> Task prompt
Retype, word for word, every line of the records below starting at the one that contains "Li2GaScO4 [P2/m]" and ending at the one that contains "r2SCAN gives SrMn3InAl7Te16"; include both of those lines and nothing more.

> Data listing
DFT results

r2SCAN run on orthorhombic BaSi2(0 0 1) surface finished: γ_surf = 0.5 J/m^2
r2SCAN run on Sc2IrO6 [P321], (01-11) surface finished: γ_surf = 1.2 J/m^2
First-principles data

Li2GaScO4 [P2/m]
functional: DFT (PBEsol)
θD from the mean sound velocity: 646.8 K

Sc3CoAl3Si2 [P-62m]
functional: DFT (PBEsol)
θD from the mean sound velocity: 631.4 K

tetragonal Ag2Cu2TiTe4 [I-42m, no. 121]
functional: DFT (PBEsol)
θD from the mean sound velocity: 200.7 K

orthorhombic ZrNb3C2N2 [Pmmm, no. 47]
functional: DFT (PBEsol)
θD from the mean sound velocity: 725.1 K

tetragonal ZrIn2Al [I-4m2, no. 119]
functional: DFT (PBEsol)
θD from the mean sound velocity: 359.1 K

orthorhombic VSiC2 [Pmn21, no. 31]
functional: DFT (PBEsol)
θD from the mean sound velocity: 658.4 K

tetragonal MgHgSiGeAs4 [I-4, no. 82]
functional: PET-OMat-S (machine-learned potential)
θD from the mean sound velocity: 259.2 K

tetragonal MoRh2Zn [I4/mmm, no. 139]
functional: DFT (PBEsol)
θD from the mean sound velocity: 387.9 K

- Ag2Al2Se2TeS (P1): DFT-r2SCAN lowest zone-centre optic mode frequency (negative when imaginary) 25.40 cm⁻¹, mean clamped-ion dielectric constant 6.300, zero-frequency electronic refractive index (directional average) 2.510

Calculated properties

cesium barium cerium selenide Cs2BaCeSe4 (P2/m); HSE06 hybrid DFT; calculated VBM–CBM gap 1.57 eV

Simulation summary

r2SCAN gives Zn6Al10B (zinc aluminum boride) [No. 164] a volume of 14.8 A^3/atom.
r2SCAN predicts that Re3B4 (rhenium boride) [No. 63] has a shear modulus of 264 GPa and a Young's modulus (Y) of 634 GPa.
r2SCAN gives VMn3Co4 [Im-3m] an average vacancy-set energy of 2.08 eV.
r2SCAN gives SrMn3InAl7Te16 [No. 1] a volume of 33.6 A^3/atom.
r2SCAN gives intermetallic Pd3Zn10 [No. 121] a ΔE_f of -0.33 eV/atom.
r2SCAN predicts that the (01-12) TiMnCoNiSb2 surface [No. 160] has a specific surface energy of 1.57 J m⁻².
r2SCAN gives the (100) surface of Al3GeP2 [I-4m2] a specific surface energy of 0.93 J m⁻².
r2SCAN+D4 gives γ-PtBi2 a density ρ of 12.97 g/cc and a D(E_F) of 0.311 per eV per atom. In the lab, PtBi2 (pyrite, Pa-3) shows a density of 13.526 g/cm³ (298 K).
r2SCAN gives Hf2PN2 [No. 194] a magnetic moment per atom of 0.00 μB per atom.
r2SCAN gives the (10-13) surface of HfWN2 [P63/mmc] a specific surface energy of 1.43 J m⁻².
r2SCAN predicts that cubic antiperovskite Rb3AuO has a compression modulus of 18 GPa.
r2SCAN+rVV10 predicts that the (0001) COS surface [No. 160] has a specific surface energy of 0.17 J m⁻².
r2SCAN+rVV10 gives the (100) surface of Mg2InGaI6 [P21/m] a specific surface energy of 0.22 J m⁻².
r2SCAN predicts that the (100) surface of Pt3CuBe4 [Im-3m] has a work function Φ of 4.29 eV.
r2SCAN gives CsSc2PaS4 (cesium scandium protactinium sulfide) [No. 166] a shear modulus of 45 GPa and a Young's modulus (Y) of 113 GPa.
r2SCAN predicts that intermetallic YPt2Cu6Au4 [No. 71] has a density ρ of 13.96 g/cc, a ΔE vs. competing phases of 16 meV per atom, a cohesive energy (E_coh) of 4.35 eV/atom and a D(E_F) of 0.33 per eV per atom.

Computed values

According to DFT-PBE, BiCuOTe in P4/nmm (-0.5% biaxial strain in the (001) plane) (remark: doubtful) has a N(E) within ~0.2 eV of EF of 0.092 states/eV per atom.
At the DFT-PBE level, TiV3O8 in Cmmm shows a unit cell dimension a of 6.494 angstrom, a lattice parameter b of 6.527 angstrom, a c lattice constant of 5.758 angstrom, a mass per unit volume of 4.473 g/cm^3 and a mean nearest-neighbour (NN) spacing of 1.923 angstrom.
At the SevenNet-l3i5 (machine-learned potential) level, RhPb2 in I4/mcm shows a cell volume per atom of 23 Å³ per atom. Measurements on RhPb2 (I4/mcm) find a volume of 21.64 Å³/atom (diffraction).
At the SevenNet-l3i5 (machine-learned potential) level, ZnHfO3 in R3c shows a bulk modulus B of 146 GPa.
According to DFT-PBEsol, MgAgAs-type NiErSb (-1.5% biaxial strain in the (001) plane) (remark: doubtful) has a N(E) within ~0.2 eV of EF of 1.557 states/eV per atom and a spin polarization P close to the Fermi level of -82.85 %.
At the optB88-vdW level, ordered CoGa0.5Al0.5 in P4/mmm shows a softest optical mode frequency at q = 0 (negative if unstable) of 173.7 1/cm.
According to DFT (r2SCAN), Cu3Ni2 in C2/m (-4.5% biaxial strain in the (001) plane) has a first-shell Cu bond distance (max.) of 2.622 angstrom and a strain perpendicular to the (001) plane of 5.496 %.
According to PW91, YSc3O6 in R3 (+1.6% uniaxial strain along [0001]) has a calculated VBM–CBM gap of 4.3 eV.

Computed values

When Zr6NiIn2 intermetallic (P-62m) is calculated with PBEsol+DMFT, the long-time d-shell moment in the paramagnet (maximum over sites) is 0.038 μ_B, the maximum short-time (τ = 0) d-shell moment is 1.075 μ_B and the ratio of the quasiparticle effective mass to the band mass is 1.012.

Calculated properties

formula & space group & system & method & result \\
\hline
ordered CdS0.6Se0.4 & No. 8 & +3% biaxial strain parallel to (001), zero out-of-plane strain & Stillinger-Weber (force field) & energy relative to the unstrained cell 19.27 meV/atom; mean in-plane stress, positive in tension 3.777 GPa \\
GeSSe & P3m1 & - & PBE+D3(BJ) & elastic constant C44 11.24 GPa \\
lead zirconate titanate 50/50 (Pb2ZrTiO6) & No. 25 & -2% uniaxial strain parallel to [001] & DFT-PBE & energy relative to the unstrained cell 0.564 meV/atom; uniaxial stress, positive in tension -0.541 GPa \\
HfTi2Nb2N5 & R-3m & - & DFT-PBEsol & lattice constant a 3.063 Å; lattice constant c 37.68 Å; density 8.623 g/cm³; mean distance to the nearest neighbour 2.150 Å; shortest distance from Hf to its first shell of neighbours 2.208 Å; longest distance from Hf to its first shell of neighbours 2.208 Å \\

> Solution for this exercise
Li2GaScO4 [P2/m]
functional: DFT (PBEsol)
θD from the mean sound velocity: 646.8 K

Sc3CoAl3Si2 [P-62m]
functional: DFT (PBEsol)
θD from the mean sound velocity: 631.4 K

tetragonal Ag2Cu2TiTe4 [I-42m, no. 121]
functional: DFT (PBEsol)
θD from the mean sound velocity: 200.7 K

orthorhombic ZrNb3C2N2 [Pmmm, no. 47]
functional: DFT (PBEsol)
θD from the mean sound velocity: 725.1 K

tetragonal ZrIn2Al [I-4m2, no. 119]
functional: DFT (PBEsol)
θD from the mean sound velocity: 359.1 K

orthorhombic VSiC2 [Pmn21, no. 31]
functional: DFT (PBEsol)
θD from the mean sound velocity: 658.4 K

tetragonal MgHgSiGeAs4 [I-4, no. 82]
functional: PET-OMat-S (machine-learned potential)
θD from the mean sound velocity: 259.2 K

tetragonal MoRh2Zn [I4/mmm, no. 139]
functional: DFT (PBEsol)
θD from the mean sound velocity: 387.9 K

- Ag2Al2Se2TeS (P1): DFT-r2SCAN lowest zone-centre optic mode frequency (negative when imaginary) 25.40 cm⁻¹, mean clamped-ion dielectric constant 6.300, zero-frequency electronic refractive index (directional average) 2.510

Calculated properties

cesium barium cerium selenide Cs2BaCeSe4 (P2/m); HSE06 hybrid DFT; calculated VBM–CBM gap 1.57 eV

Simulation summary

r2SCAN gives Zn6Al10B (zinc aluminum boride) [No. 164] a volume of 14.8 A^3/atom.
r2SCAN predicts that Re3B4 (rhenium boride) [No. 63] has a shear modulus of 264 GPa and a Young's modulus (Y) of 634 GPa.
r2SCAN gives VMn3Co4 [Im-3m] an average vacancy-set energy of 2.08 eV.
r2SCAN gives SrMn3InAl7Te16 [No. 1] a volume of 33.6 A^3/atom.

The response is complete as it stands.